I claim that $S$ is a $\sigma$-algebra on $X$. It contains the empty set by selecting $B=\emptyset$. It is closed under complements, as $X-A = \left((\prod\limits_{j\in J}E_j) - B\right)\times\prod\limits_{i\notin J}E_i$ is of the same form. And it is closed under countable unions: if $A_n$ is a subset of the desired form, with associated countable $J_n\subseteq I$, letting $J=\cup J_n$ we have that $\cup A_n$ is of the form $C\times\prod\limits_{i\notin J}E_i$ with $C$ a subset of $\prod_{j\in J}E_j$. Since each $J_n$ is countable, $J$ is countable, so this set is in $S$. Thus, $S$ is a $\sigma$-algebra on $X$.
Note also that $S$ contains the $\sigma$-algebra $\mathbb{B}$, since the generators of $\mathbb{B}$ all lie in $S$.
However, if $B_i\in\mathbb{B}_i$ for each $i$, and the set $J=\{i\in I\mid B_i\neq E_i\}$ is uncountable, then $\prod B_i\notin S$, and hence does not lie in $\mathbb{B}$ either. Thus, $\mathbb{B}$ does not contain any set which is a product of elements of the different $\mathbb{B}_i$ in which uncountably many components are not the entire space.
Best Answer
The answer to (1) is certainly no; not every measure on a product space is a product measure, not even for a finite product. Consider for example the following: let $m$ be Lebesgue measure on $[0,1]$, let $F : [0,1] \to [0,1]^2$ be given by $F(x) = (x,x)$, and let $\mu = m \circ F^{-1}$ be the pushforward measure on the product $[0,1]^2$ (with its product $\sigma$-algebra of course). $\mu$ then is effectively 1-dimensional Lebesgue measure on the diagonal of $[0,1]$. Now $\mu$ cannot be a product measure. For suppose $\mu = \mu_1 \times \mu_2$. Let $0 < a < 1$; it's clear that we have $\mu((0,a)^2) = a > 0$ and $\mu((a,1)^2) = 1-a > 0$. Thus $\mu_i((0,a)) > 0$ and $\mu_i((a,1)) > 0$ for $i=1,2$. But $\mu((0,a) \times (a,1)) = \mu((a,1) \times (0,a)) = 0$, a contradiction.

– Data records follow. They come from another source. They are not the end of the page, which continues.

Calculated properties

## Ga3V3N8 in Pm, +1.5% uniaxial strain along [001]
PET-OMat-S (machine-learned potential) results
volume: 13 Å³/atom

## PbGeSi14 in P-4m2
PBEsol results
volume: 21 Å³/atom

## half-Heusler ScPtSb in F-43m
LDA results
volume: 21 Å³/atom

## ordered Al0.25Ga0.75N in P3m1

This is best thought of in terms of probability theory: a probability measure $\mu$ on $\mathbb{R}^d$ gives the (joint) distribution of a random vector $(X_1, \dots, X_d)$. If $\pi_i : \mathbb{R}^d \to \mathbb{R}$, $i=1,\dots,d$ is the projection onto the $i$'th component, then $\mu_i = \mu \circ \pi_i^{-1}$ is the marginal distribution of $X_i$. But $\mu$ is a product measure iff $\{X_1, \dots, X_d\}$ are independent. In our example, $\mu$ is the joint distribution of $(U,U)$, where $U \sim U(0,1)$; obviously $U$ is not independent of itself.